• _Work instruction_
According to the thread about Helix below, what are the clusters made up of?
Selected extract: Begin
You are viewing a plain text version of this content. The canonical link for it is here.

Posted to user@helix.apache.org by jianjie feng <au...@gmail.com> on 2015/01/16 04:57:15 UTC

HELP

hi,
  we are trying to use Helix to manage our clusters ( 300+ nodes) and we
now have a problem, please help!

  let me describe it.

  our clusters is made up of servers and clients; servers are partitioned
into groups ( partition in Helix) and clients are partitioned to
accordingly; now we are trying to do some fault-tolerant thing like this:

  1) if one server-node fails, trigger a state transition (server site) ,
do something like print log, trigger alarm and restart the server process;

  2)then, trigger some state transition on all client-nodes belonging this
partition, do something like kick the fail-server and release the fail
server's resource on client;

  could someone please tell me how to inplement this using Helix, thanks!

  it'll be better if you could show me some code samplesl

  thanks!

Re: HELP

Posted by Zhen Zhang <zz...@linkedin.com>.

Hi Jiangjie,

A few things we need to make clear when using Helix to manage your cluster.

  1.  What is the resource and how it is partitioned. Based on your description, the resource seems to be a set of machines (servers and clients).
Selected extract: End
Data supplied: Begin
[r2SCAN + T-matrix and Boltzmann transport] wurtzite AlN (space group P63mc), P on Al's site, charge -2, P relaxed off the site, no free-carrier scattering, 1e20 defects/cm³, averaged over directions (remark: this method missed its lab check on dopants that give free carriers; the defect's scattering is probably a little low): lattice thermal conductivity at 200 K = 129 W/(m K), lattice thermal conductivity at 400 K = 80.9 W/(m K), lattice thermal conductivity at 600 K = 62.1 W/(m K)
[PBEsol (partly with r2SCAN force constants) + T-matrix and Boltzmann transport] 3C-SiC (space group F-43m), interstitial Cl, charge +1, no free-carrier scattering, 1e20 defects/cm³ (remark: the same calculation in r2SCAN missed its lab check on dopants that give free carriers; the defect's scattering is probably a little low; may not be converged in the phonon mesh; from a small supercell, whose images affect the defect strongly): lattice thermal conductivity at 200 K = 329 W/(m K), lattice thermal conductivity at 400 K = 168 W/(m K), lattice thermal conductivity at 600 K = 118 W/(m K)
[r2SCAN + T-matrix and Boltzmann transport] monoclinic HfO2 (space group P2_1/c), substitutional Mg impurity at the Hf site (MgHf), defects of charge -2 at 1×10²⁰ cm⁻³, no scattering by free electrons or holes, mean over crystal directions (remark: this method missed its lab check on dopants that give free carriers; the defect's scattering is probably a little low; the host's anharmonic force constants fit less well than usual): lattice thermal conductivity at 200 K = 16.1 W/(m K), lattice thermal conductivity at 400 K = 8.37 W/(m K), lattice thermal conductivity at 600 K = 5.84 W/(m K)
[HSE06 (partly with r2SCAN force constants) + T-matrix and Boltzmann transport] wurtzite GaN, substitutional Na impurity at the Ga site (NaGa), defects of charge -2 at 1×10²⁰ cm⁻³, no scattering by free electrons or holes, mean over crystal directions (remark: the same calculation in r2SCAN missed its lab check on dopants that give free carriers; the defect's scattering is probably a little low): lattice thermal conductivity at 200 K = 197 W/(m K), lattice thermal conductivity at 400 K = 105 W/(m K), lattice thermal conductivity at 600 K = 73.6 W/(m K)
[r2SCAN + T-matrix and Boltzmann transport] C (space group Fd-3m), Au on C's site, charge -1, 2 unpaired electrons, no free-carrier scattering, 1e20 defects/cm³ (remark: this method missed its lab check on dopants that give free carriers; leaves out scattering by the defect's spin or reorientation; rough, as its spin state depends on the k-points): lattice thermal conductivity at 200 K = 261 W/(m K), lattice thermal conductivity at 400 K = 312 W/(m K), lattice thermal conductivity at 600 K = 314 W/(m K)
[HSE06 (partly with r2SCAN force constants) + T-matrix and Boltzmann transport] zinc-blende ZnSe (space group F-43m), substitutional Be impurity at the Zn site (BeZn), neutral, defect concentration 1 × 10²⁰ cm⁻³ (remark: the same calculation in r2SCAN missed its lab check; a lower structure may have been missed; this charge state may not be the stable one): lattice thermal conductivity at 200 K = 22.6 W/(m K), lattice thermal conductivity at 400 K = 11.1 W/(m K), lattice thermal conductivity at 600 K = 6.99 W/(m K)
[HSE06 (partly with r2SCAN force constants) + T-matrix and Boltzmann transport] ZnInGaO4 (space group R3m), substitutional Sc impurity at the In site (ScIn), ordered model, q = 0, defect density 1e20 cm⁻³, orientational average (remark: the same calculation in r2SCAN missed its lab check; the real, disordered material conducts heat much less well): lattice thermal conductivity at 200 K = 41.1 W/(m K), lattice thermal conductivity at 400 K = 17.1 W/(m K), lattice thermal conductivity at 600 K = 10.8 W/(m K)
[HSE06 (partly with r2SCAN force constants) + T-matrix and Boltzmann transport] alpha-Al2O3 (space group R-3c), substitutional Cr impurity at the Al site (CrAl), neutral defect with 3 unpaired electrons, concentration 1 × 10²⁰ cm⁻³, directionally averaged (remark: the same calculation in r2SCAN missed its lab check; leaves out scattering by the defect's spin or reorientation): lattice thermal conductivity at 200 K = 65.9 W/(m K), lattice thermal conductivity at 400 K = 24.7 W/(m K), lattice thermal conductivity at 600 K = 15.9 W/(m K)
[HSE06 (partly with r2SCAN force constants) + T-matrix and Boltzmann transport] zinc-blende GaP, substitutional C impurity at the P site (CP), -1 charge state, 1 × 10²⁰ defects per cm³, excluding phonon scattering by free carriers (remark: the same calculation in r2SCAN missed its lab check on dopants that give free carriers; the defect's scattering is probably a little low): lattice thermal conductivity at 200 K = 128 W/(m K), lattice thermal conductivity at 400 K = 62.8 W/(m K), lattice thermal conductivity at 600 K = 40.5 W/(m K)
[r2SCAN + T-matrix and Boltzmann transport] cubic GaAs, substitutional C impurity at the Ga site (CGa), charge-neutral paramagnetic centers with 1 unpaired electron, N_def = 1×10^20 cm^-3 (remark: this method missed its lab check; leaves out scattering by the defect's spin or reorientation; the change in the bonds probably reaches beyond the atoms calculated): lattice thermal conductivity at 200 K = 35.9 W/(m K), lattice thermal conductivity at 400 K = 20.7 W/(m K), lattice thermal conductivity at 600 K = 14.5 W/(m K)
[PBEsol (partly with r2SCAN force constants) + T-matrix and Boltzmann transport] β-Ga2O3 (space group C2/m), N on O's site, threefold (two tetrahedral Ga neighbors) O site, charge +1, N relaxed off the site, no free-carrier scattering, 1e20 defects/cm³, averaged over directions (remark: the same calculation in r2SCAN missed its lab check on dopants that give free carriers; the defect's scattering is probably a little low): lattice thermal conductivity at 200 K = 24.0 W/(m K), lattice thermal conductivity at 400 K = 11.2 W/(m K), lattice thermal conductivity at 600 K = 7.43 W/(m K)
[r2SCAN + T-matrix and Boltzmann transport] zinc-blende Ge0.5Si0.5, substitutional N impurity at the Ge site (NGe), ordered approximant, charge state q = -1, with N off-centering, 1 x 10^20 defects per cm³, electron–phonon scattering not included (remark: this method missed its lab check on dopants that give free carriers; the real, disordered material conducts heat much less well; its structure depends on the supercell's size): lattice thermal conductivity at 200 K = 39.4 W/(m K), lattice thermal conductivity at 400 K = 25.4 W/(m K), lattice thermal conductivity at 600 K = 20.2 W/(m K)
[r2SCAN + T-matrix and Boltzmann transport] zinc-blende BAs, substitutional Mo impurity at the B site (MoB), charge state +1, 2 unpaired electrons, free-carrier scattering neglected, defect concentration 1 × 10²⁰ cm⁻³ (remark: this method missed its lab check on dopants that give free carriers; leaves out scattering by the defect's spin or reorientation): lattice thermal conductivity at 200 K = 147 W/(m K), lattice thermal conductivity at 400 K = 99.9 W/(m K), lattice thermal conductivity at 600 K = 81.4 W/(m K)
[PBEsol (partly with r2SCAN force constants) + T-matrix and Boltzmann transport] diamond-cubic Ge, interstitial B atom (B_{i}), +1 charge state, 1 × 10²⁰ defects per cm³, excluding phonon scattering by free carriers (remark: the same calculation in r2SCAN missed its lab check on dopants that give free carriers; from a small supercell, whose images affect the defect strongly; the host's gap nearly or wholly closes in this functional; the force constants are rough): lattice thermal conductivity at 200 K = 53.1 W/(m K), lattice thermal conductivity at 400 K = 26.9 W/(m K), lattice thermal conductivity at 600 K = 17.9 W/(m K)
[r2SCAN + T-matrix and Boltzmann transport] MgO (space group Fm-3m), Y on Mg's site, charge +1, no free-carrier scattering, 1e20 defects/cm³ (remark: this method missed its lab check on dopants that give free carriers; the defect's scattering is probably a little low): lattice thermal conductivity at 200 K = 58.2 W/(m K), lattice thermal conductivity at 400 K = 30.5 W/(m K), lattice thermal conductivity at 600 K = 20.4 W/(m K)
Data supplied: End
• _Reply to the task_
Servers and clients.